By JOAN McCOY
Leader staff writer
After more than an hour of explaining Monday night why it would be a good thing, the commission that runs the Beebe Water Department got the unanimous vote of confidence from the city council it needed before signing a contract to become part of the Lonoke- White Water Project that will bring water from Greers Ferry Lake to central Arkansas.
By its vote, the council assured the commission that the city will soon pass an ordinance increasing water and sewer bills by 6 percent a year for the next three years, an 18 percent increase overall. When all the increases are in place, the average bill for a family will be about $15 more a month than it is now.
The rate increase will raise about $182,000 a year to pay for the city’s connection to the system and the city’s part of the construction of the water intake structure and water treatment plant at the lake and the 30-inch water main to bring water to the area.
The total cost of the project is estimated at $40 million to $50 million. The money will come from the Arkansas Natural Resources Commission, which funnels federal money to state projects.
The interest rate for the money that will be borrowed for 20 years is 1 percent.
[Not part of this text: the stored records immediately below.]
r2SCAN+rVV10 run on otherwise clean Si(001)-2×1, with one Ge atom just under the site, reaction SiH3* → SiH2* + H* (decomposition of an adsorbed fragment; the group's H moves to a surface Si atom that is three or more bonds from its site, and its Si atom bonds to a surface Si atom that is bonded to its site) at the two atoms of one dimer (Si-SiH3 and Si-H), 2.36 nm² cell (remark: a bare dimer is flat rather than buckled in some state; a structure isn't fully relaxed) finished: zero-point correction to the activation barrier = -0.06 eV
r2SCAN meta-GGA run on zinc-blende AsGa, diffusion of Ga-site Ti via Ga vacancies, path: the lowest for long-range travel, charge -2 (remark: a rival form or path lies close; this method missed its lab check) finished: energy barrier to migration with the cell volume changed hydrostatically by -1.5% = 1.859 eV, energy barrier to migration with the cell volume changed hydrostatically by +1.5% = 1.835 eV, E_m at -2% biaxial (001) in-plane strain, most favourable orientation = 1.777 eV, E_m at +2% biaxial (001) in-plane strain, most favourable orientation = 1.723 eV, migration energy at -1% strain under uniaxial stress along [110], most favorable orientation = 1.830 eV, migration energy at +1% strain under uniaxial stress along [110], most favorable orientation = 1.815 eV
HSE06 at r2SCAN's lattice run on diamond cubic Si, Au–N complex (Au_{Si}–N_{Si}), charge -1, Cs symmetry, local vibrational mode: the highest of 2 finished: harmonic vibrational frequency (64-site supercell, single k-point) = 664 cm-1
r2SCAN meta-GGA run on Ga substituting for Ag at the Σ5 (310)[001] symmetric tilt grain boundary in fcc Ag, one Ga atom per 0.27 nm² of boundary, pulled along its normal at 0 K with the lateral lattice held, 40-site bicrystal 4.1 Å across at its narrowest with boundaries 13 Å apart (remark: not checked against measurements; usually a few % past an instability) finished: ideal tensile strength (maximum normal stress) = 9.9 GPa
r2SCAN meta-GGA run on amorphous InGaZnO_x (In/Ga/Zn molar ratio 5/1/6), interstitial H (charge 0; with a neutral H atom or a hole on O) (remark: not checked against measurements; a learned potential made the glass; such forms are almost never the stable ones; most sites ionize in HSE06) finished: standard deviation of the full EPR spectrum due to In, Ga and H hyperfine coupling, averaged over 10 sites = 15.2 mT, narrowest overall EPR linewidth (standard deviation) from In, Ga and H hyperfine interactions across 10 sites = 8.2 mT, largest overall EPR linewidth (standard deviation) from In, Ga and H hyperfine interactions across 10 sites = 23.8 mT, site-to-site variability (1σ) of the overall EPR envelope width, taken as a standard deviation, from In, Ga and H hyperfine structure (10 sites) = 4.6 mT
scalar-relativistic LDA run on two-atom system of uncharged Ne and Bi in free space, lowest-energy state found, with respect to the isolated atoms (remark: not checked against measurements) finished: interaction potential at an internuclear distance of 0.25 Å = 7981.4 eV, interaction potential at an internuclear distance of 0.3 Å = 5141.6 eV, interaction potential at an internuclear distance of 0.35 Å = 3478.2 eV, interaction potential at an internuclear distance of 0.4 Å = 2443.4 eV, interaction potential at an internuclear distance of 0.45 Å = 1757.8 eV, interaction potential at an internuclear distance of 0.5 Å = 1284.6 eV
HSE06 on r2SCAN geometries run on glassy InGaZnO4, Zn atom (bonded to 4 O at 1.91 to 2.02 Å), melt-quench model no. 3, without defects (remark: such values missed their lab check; a learned potential made the glass) finished: ⁶⁷Zn NMR quadrupolar coupling parameter C_Q = 13.9 MHz
HSE06 hybrid DFT run on 2H-MoS2 (P63/mmc), Au at an interstitial site (remark: a lower state may be missing; spin-orbit coupling matters here, and is left out; less sure for a partly filled d or f shell; this method missed its lab check) finished: (+/−) defect level above the top of the valence band = 1.29 eV, (+/−) defect level below the bottom of the conduction band = 0.16 eV
HSE06 (partly with r2SCAN force constants) + T-matrix and Boltzmann transport run on wurtzite AlN, B at an interstitial site, q = +3, defect density 1×10²⁰ cm⁻³, without phonon-carrier scattering, orientational average (remark: the same calculation in r2SCAN missed its lab check on dopants that give free carriers; the defect's scattering is probably a little low; from a small supercell, whose images affect the defect strongly) finished: κ_lat at 300 K with defect-induced IFC changes alone (defect mass set to zero) = 135 W/m-K
DFT (PBEsol) run on 4H-SiC(0001) slab with one OH adsorbed on every first-layer Si atom, band of the Si-C stretch of CH3 bonded to Si (mixed with the rock of CH3 bonded to Si; 2 modes per cell) at the reacting site after the step O-H* + SiMe3(NMe2) → O-SiMe3* + HNMe2, supercell cross-section 1.0 nm² (remark: not checked against measurements; an idealized termination; the product may have lower forms; rough, from few k-points) finished: sum of the two in-plane components of the infrared intensity per cell = 1.8 km/mol
r2SCAN meta-GGA run on amorphous InGaZnO_x (In/Ga/Zn molar ratio 2/1/1), O atom (bonded to 3 In and 1 Ga at 1.96 to 2.35 Å), melt-quench model no. 1, without defects (remark: such values missed their lab check; a learned potential made the glass) finished: ¹⁷O quadrupole coupling C_Q (eQV_zz/h) = 3.66 MHz, asymmetry η_Q of the quadrupole coupling tensor = 0.41
RPBE run on Si substituting for Cu at the Σ5 (310)[001] symmetric tilt grain boundary in θ-CuAl2, Γ = 1/0.91 atoms/nm² (remark: not checked against measurements) finished: energy of the solute at its most stable segregation site minus that on a substitutional site in bulk CuAl2 = 0.01 eV
transition-state theory on r2SCAN+rVV10 run on OH-terminated amorphous SiO2 (4.1 OH nm⁻²), methoxo(methyl)bis(methylcyclopentadienyl)hafnium adsorbed on a full inhibitor layer of butylphosphonic acid (bound by BuPO3H2 + OH* → PC4H10O3* + H2O; 3.4 per nm²), less one molecule per cell,, simulation cell cross-section 1.45 nm² (remark: not checked against measurements; a better pose may have been missed; one patch of a glass that a learned potential made; the slab has a lower form; with estimated vibrations) finished: Arrhenius E_des for intact molecular desorption at 250 °C = 0.74 eV, log10 of the desorption prefactor of the molecularly adsorbed species in s⁻¹ at 250 °C = 18.8, log10[k_des,mol (s⁻¹)] at 150 °C = 9.9, log10[k_des,mol (s⁻¹)] at 250 °C = 11.6, log10[k_des,mol (s⁻¹)] at 350 °C = 12.8
transition-state theory on rev-vdW-DF2//r2SCAN+rVV10 run on bare W(110), reaction Hf(OiPr)4 → Hf(OiPr)3* + OiPr* (Hf(OiPr)4 = tetraisopropoxohafnium) at a full inhibitor layer of butanethiol (bound by BuSH → C4H9* + S* + ½ H2; 2.7 per nm²), 1.48 nm² cell, gas at 10 Pa (remark: not checked against measurements; an unconfirmed saddle; the inhibitors move aside, over an unknown barrier; with estimated vibrations) finished: log10 of the reverse rate constant in s⁻¹ at 250 °C = 2.3
r2SCAN+rVV10 run on clean Ge(001)-2×1, strained by −3.0% in its plane, reaction SiHCl3(g) → SiHCl2* + Cl* (dissociative adsorption; the two halves go to the two atoms of one dimer) at whichever two nearby dimer atoms give the lowest path (bare Ge and bare Ge), 2.41 nm² cell (remark: this method missed its lab check on barriers) finished: activation energy from the adsorbed state = 0.40 eV, ΔE‡ measured from the infinitely separated reactants = 0.00 eV, activation energy of the reverse reaction = 1.60 eV, effective energy barrier (largest climb from any state to any later state on the path) = 0.40 eV
rev-vdW-DF2 run on adsorbed OCHCHCO on Co(0001) finished: ΔZPVE on adsorption = 0.03 eV, net Bader charge of the adsorbate = -1.23 e, ΔΦ_ads at an area of 0.85 nm² per adsorbate = -0.40 eV, maximum harmonic vibrational wavenumber of the adsorbate = 3033 cm-1
ωB97M-V without VV10//ωB97X-D3(BJ) run on gaseous TiCl2(NEt2), name: dichloro(diethylamido)titanium finished: net dipole moment = 4.14 D
HSE06-D3(BJ)//r2SCAN+rVV10 run on OH-terminated amorphous Al2O3 (7.2 OH nm⁻²), reaction [C6H6N]* + WCl5 → Cl* + [C6H6N]WCl4 at a full inhibitor layer of aniline (bound by aniline + OH* → C6H6N* + H2O; 4.5 per nm²), less one molecule per cell,, simulation cell cross-section 1.11 nm² (remark: not checked against measurements; its electronic state is in doubt; one patch of a glass that a learned potential made; the slab has a lower form) finished: transition-state level, with the zero of energy at the separated reactants = -0.17 eV, activation barrier from the adsorbed state = 0.63 eV
PBEsol ΔSCF on HSE06 geometries run on a-HfO2 on a-In2O3, O atom (bonded to 2 In at 2.09 to 2.10 Å and 1 Hf at 2.16 Å; 4.0 Å from the defect's centre; 1.4 Å into the amorphous In2O3 from the interface) at an O vacancy with added 2 F (charge 0; 0.8 Å into the amorphous In2O3 from the interface) in a stack (remark: atoms' shifts narrowly missed their lab check; one small model of the interface) finished: O 1s CLS vs. the same atom with the defect absent = -0.44 eV, initial-state contribution to the O 1s core-level shift relative to the same atom without the defect = -0.59 eV, final-state (screening) contribution to the O 1s binding energy shift relative to the same atom in the defect-free structure = 0.15 eV
HSE06 hybrid DFT run on an O vacancy near the interface of amorphous HfO2 on amorphous InGaZn4O7, 2.7 Å into the amorphous InGaZn4O7 from interface 1, at a site bonded to 1 Ga + 3 Zn (remark: one site in one model; this method missed its lab check) finished: Fermi contact coupling of 67Zn at the atom carrying the most spin, charge state +1 = 259.7 MHz
DFT-LDA run on TiO2 in the rutile structure with Sc on 1 of the Ti sites and H on 1 of the interstitial sites in 8 formula units, lowest-energy arrangement identified, zero stress, space group P1, ideal rutile cell setting with a ≤ b (remark: not checked against measurements; undoped rutile TiO2 comes out much too soft; includes local shifts around the defects) finished: mean polar off-centring of titanium along the a axis = 0.041 angstrom, average polar displacement of Ti along b = 0.007 angstrom, mean Ti polar displacement ⟨u_c⟩ = 0.000 angstrom, ionic polarisation using formal charges = 7.0 μC/cm²
HSE06 on r2SCAN+rVV10 geometries run on h-BN-like Al0.83Sc0.17N with 4.17% Y substitution on the cation sublattice, layers constrained to be planar, fully relaxed Al38Sc8Y2N48 supercell, one special quasi-random structure (remark: this method missed its lab check) finished: computed bandgap energy (counting any defect levels) = 3.36 eV
r2SCAN molecular dynamics run on bare WC(0001), ending in W, recoil ejection of C from the surface, 0.88 nm² slab at 0 K, C launched at 12.58 eV along the outward normal from 1.35 Å below the top atom, 6 bonds to substrate W, single run finished: attractive force drawing C back to the surface after 3.9 fs = 8.21 eV/Å, attractive force drawing C back to the surface after 8.64 fs = 6.31 eV/Å, attractive force drawing C back to the surface after 13.6 fs = -3.82 eV/Å, attractive force drawing C back to the surface after 18.96 fs = -3.90 eV/Å, attractive force drawing C back to the surface after 22.82 fs = 2.54 eV/Å, attractive force drawing C back to the surface after 27.75 fs = 5.13 eV/Å
r2SCAN-D4//ωB97X-D3(BJ) run on gas-phase dissociation BH(OMe) → BH + OCH3 (remark: not checked against measurements) finished: BDE at 0 K = 5.38 eV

John Hayes, chairman of the water commission, said by connecting to the Lonoke-White Project and buying a minimum of 7.52 percent of the water Beebe uses from the Lonoke-White Public Water Authority, which will oversee the project, the city won’t have to drill another water well by 2017 as planned and it won’t have to make upgrades to its water-treatment plant.
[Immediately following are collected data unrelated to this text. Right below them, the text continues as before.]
crystal, symmetry, method, formation energy per atom [eV per atom]
La₃RhZn, C2/m, r²SCAN, -0.46
MgSc₂Se₃, Immm, r²SCAN, -1.64
Ta₄FeSi, P4/mcc, r²SCAN, -0.31
LaPd₂GeP, I4mm, r²SCAN, -1.00
Mg₁₂Zn₆Ga, R3̄, r²SCAN, -0.02
Y₃Zn₃Al₂, Cmcm, r²SCAN, -0.47
Rb2VBr4Cl2, I4/mmm, r²SCAN+U+rVV10, -1.53
Ir2InSi2, I4/mmm, r²SCAN, -0.56
SmSeCl, Pmmn, r²SCAN+rVV10, -2.39
BaAu₄Ge₂, C2/m, r²SCAN, -0.36
SbP₂O₆, Cmcm, r²SCAN, -1.94
ordered Cs₀.₅Na₁.₅U₂MoO₁₀, P1̄, r²SCAN, -2.81
Sc₂GaSi, Amm2, r²SCAN, -0.79
Cs₂SnSb, Pmc2₁, r²SCAN+rVV10, -0.57
Rb₂CoO₃, Cmce, r²SCAN+U, -1.40
Ba₂Hg(BO₃)₂, C2/m, r²SCAN, -2.49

Hayes said no increase in water rates will be needed to pay for the minimum 75,000 gallons of water a day the city will be obligated to purchase from LWPWA when the project is completed in about three years. The Beebe Water Department can absorb that cost, he said.
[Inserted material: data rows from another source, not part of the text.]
Computed values

1. non-crystalline Ga-Zn oxide of metal composition Ga:Zn = 2:1, O atom (bonded to 3 Zn; 3.12 Å from the defect) at an O vacancy (charge 0; the missing O was bonded to 2 Ga and 2 Zn; nearest metals Ga at 1.4 Å, Ga at 1.6 Å, Zn at 2.1 Å, Zn at 2.6 Å and Ga at 3.4 Å): r2SCAN meta-GGA (remark: not checked against measurements; a learned potential made the glass; with the core hole its sign may differ) O 1s BE shift (initial state only) vs. mean O BE of the defect-free film -1.12 eV, initial-state O 1s core-level binding energy shift relative to the same atom in the defect-free structure 0.11 eV
2. the reaction HCOOH* → COOH* + H* on Mo(110) precovered with 1.7 PhEt per nm², 1.75 nm² cell, PhEt: ethylbenzene: optB88-vdW//rev-vdW-DF2 (remark: not checked against measurements; the search may have missed a lower arrangement of the layer) reaction energy at infinite separation of the adsorbed species -0.49 eV
3. amorphous 1:3:2 indium-gallium-zinc oxide, metal with a share of the trapped electrons at an O vacancy (charge 0): LAK on r2SCAN geometries (remark: such values missed their lab check; a learned potential made the glass) maximum absolute ⁷¹Ga quadrupolar coupling constant C_Q among 23 sites where that atom is Ga 29.7 MHz, SD (1σ) of absolute ⁷¹Ga C_Q values (23 Ga sites) 6.6 MHz
4. Si DB backed by three O atoms near the Si0.75Ge0.25(001)/SiO2 interface, Si0.75Ge0.25 strained to Si, 3.6 Å into the amorphous SiO2 from interface 2, total charge 0, reaction: Si-H + HF → Si-F + H2: r2SCAN meta-GGA (remark: one path at one site in one model; the products have a lower arrangement; not checked against measurements) reverse barrier 2.57 eV, reaction energy ΔEr (EFS − EIS) -0.96 eV
5. V_O–H complex near the a-Al2O3/a-In3GaZn2O8 interface, 1.3 Å into the amorphous Al2O3 from interface 1: r2SCAN meta-GGA (remark: one site in one model; the passivant doesn't stay bonded at the defect; its depth differs with its charge; this method missed its lab check) oxygen-hydrogen bond length,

Hayes corrected a mistake in the cost of water from the Lonoke- White Project. Instead of $2.50 per thousand gallons, the water would cost less than 80 cents per thousand gallons.
Don Beavers, the engineer who works on all water and sewer projects in Beebe, told the city council that although Beebe’s wells are stable and that the water level in the part of the Alluvial aquifer where the wells are located has actually risen in recent years, it could drop at any time the way it has in Lonoke, Prairie and Arkansas counties. Cities in those counties have been ordered by the Arkansas Natural Resources Commission to find other water sources.
“It should last 30 years,” Beavers said of the city’s well water supply. “But it could last only 10.”
The city needs another source, and the Lonoke-White Project looks like the best one, he said.
Beebe was part of the project when it started about 15 years ago but pulled out because of the cost and lack of control over the water. Lawsuits have taken control of the project away from Community Water Systems, which started it, and it is now controlled by project members.
Currently, there are 11 participants: Beebe, Cabot, Jacksonville, Vilonia, Grand Prairie Water, North Pulaski Water, Ward, Lonoke, McRae, Furlow and Austin.
Each participant has an equal vote on the board of directors.